On the same call, Faraday Grid founder, director and CTO, Matthew Williams, explained that in Britain, at the utility and national grid level, operators are tending towards being conservative because they need to ensure they're complying with rules and regulations. But he is hopeful that changing policies and regulations around data usage will help break down energy data silos and allow companies such as Faraday Grid to build a better picture of the landscape.

"We're starting to record more and more, but it's all sitting in silos in different formats," said Williams. "The first challenge is, even at a utility level, where you have different grids that are connected, is how do you get it to this common format so that they can share information, to get that interoperability, but then to have it more publicly available so it can be openly used by everyone from renewables to developers? So they can start looking at, and make better decisions of where and what types of assets should be put in place, or what type of storage asset should be put in place.

"This is electricity, we don't want to be messing with it, but we all agree that we are going to have to change. Having that input, so we can be doing as much offline from the system before anything goes on in the real world. This is where data and AI and machine learning are going to have a huge amount of value in our innovation cycle."

The aim for Faraday Grid is achieving that holy grail of a win-win scenario where the grid, the operators, and the consumers all mutually benefit from a more efficient energy system. The grid is wasting less when it is operating more smoothly, the utilities receive overhead benefits as a result, and this is ultimately translated into savings for the consumers' pocket. Such a transformation could be a boon especially for the utilities operators, which have been understandably maligned since privatisation in Britain.

The pitch is that his company could cut wastage from as much as a billion pounds in a single year. "Our vision is enabling sustainable prosperity for everyone, not just in the UK and Europe but everyone in the entire world," said Williams. "It's got to be a win-win: our technology, the utility, it makes life easier, it makes their grid more resilient, they can keep the lights on." 

Goodman compared the potential for transformation in the energy sector to the way that better internet connectivity helped transform telecommunications.

"If you had an international call it was typically extremely short," she said. "You'd say: hello, how are you? And then you'd hang up, and it was £10, it was expensive.

"Now what we have - and this is like what happens when open source profoundly disrupts an digitalises an industry - what you have is a huge shift in value and opportunity. We could spend all day every day on video calls with each other internationally, and it does not cost more than what your monthly service charge is."

By shifting that conversation, Goodman envisions LF Energy making a profound, not just incremental, difference to the industry.

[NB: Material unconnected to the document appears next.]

with the channel's inner planes held. The barriers use this stack's line-up, HSE06 edges for the channel, and dielectric-dependent PBE0 edges for the vibrating glass. The channel is two mirrored halves, whose backs are capped with hydrogen and face each other across a gap.", "check_against_measurements": {"summary": "Barriers for holes were compared with 18 photoemission values from three groups, mostly of simple oxides on GaN. A change of insulator within one group's values was 0.63 eV off, against 1.03 eV for predicting no change, but among the metal oxides alone it was hardly better than predicting no change. Barriers for electrons failed the same check (1.6 eV off, no better than no change), and oxynitrides, the interface's own dipole and the other properties are unchecked.", "properties": {"barrier for holes": {"bar": "missed, with an error in a change of 0.63 eV, where 0.5 was allowed and predicting no change gives 1.03", "least_change_taken_as_resolved": "0.65 eV"}}, "failed": {"barrier for electrons": "an error in a change of 1.63 eV, against a bar of 0.50 and 1.60 for predicting no change"}}, "known_limit": "Against 12 measured cases on GaN and SiC, ten of this method's conduction edges were within about 0.8 eV, as often high as low. MgO's was about 3 eV too low, and that of an oxide of Al and Ti 1.5 eV too high. So a change in the barrier for electrons between insulators was no better than predicting none.", "caveats": ["By our own rule, a cell is partly crystallised if its cations' strongest Bragg peak is over half a perfect crystal's. Glassy ones have 0.15 to 0.4 of it, and some lie between.", "The hybrid's gaps of these glasses can miss those of real films by about 2 eV either way. Silica's is 9.9 eV against a measured 8.9 (Afanas'ev and Stesmans, 2000), and MgO's barriers on GaN are 2.3 eV for holes and 0.1 for electrons, against a measured 1.2 and 2.8 (Supardan and colleagues, 2019)."], "quench_ps": 13.8, "partly_crystallised": false, "strongest_bragg_peak_of_the_cations": 0.236, "barriers_ev": {"electrons": 0.177, "holes": 0.914}, "r2scan_gap_at_one_k_point_ev": 0.862, "largest_force_left_ev_angstrom": 0.178, "structure_from_learned_potential": {"lattice_angstrom": [[9.228, 5.328, 0.0], [-9.228, 5.328, 0.0], [0.0, 0.0, 46.358]], "sites_fractional": [["Si", 0.9973, 0.497, 0.5955], ["Si", 0.1639, 0.8309, 0.5903], ["Si", 0.0009, 0.0029, 0.5938], ["Si", 0.165, 0.3383, 0.5945], ["Si", 0.3342, 0.6662, 0.5866], ["Si", 0.3313, 0.1736, 0.5919], ["Si", 0.5096, 0.505, 0.5902], ["Si", 0.6635, 0.8368, 0.5912], ["Si", 0.4906, 0.9978, 0.5918], ["Si", 0.6582, 0.3243, 0.5912], ["Si", 0.8338, 0.6761, 0.5919], ["Si", 0.8306, 0.1672, 0.5908], ["C", 0.1629, 0.6628, 0.5776], ["C", 0.3289, 0.0025, 0.5778], ["C", 0.1641, 0.1705, 0.5789], ["C", 0.3359, 0.4991, 0.5776], ["C", 0.4981, 0.8367, 0.5769], ["C", 0.4987, 0.3331, 0.5767], ["C", 0.6691, 0.6738, 0.5767], ["C", 0.8337, 0.001, 0.5781], ["C", 0.6608, 0.1612, 0.5771], ["C", 0.83, 0.5005, 0.5803], ["C", 0.001, 0.8368, 0.5777], ["C",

"So what I think we have to be able to do is profoundly harness the value of electrons, and so that we are using them in an exponentially more efficient manner. Right now I think that there's enormous waste in the system, and we manage that waste by throwing more resources at it. We need to add stuff: and that increases the overall value for the consumer, for society, for commercial and industrial customers. If we can learn to use that more efficiently then we have the possibility to get that exponential change as opposed to just incremental change," she said.

"We have done things incrementally, and we have great proof of concepts. But as we begin to move to 20 percent, 30 percent, 50 percent, 80 percent decarbonisation, all of those incremental changes are going to require exponential innovation, and that's what the Linux Foundation is good at."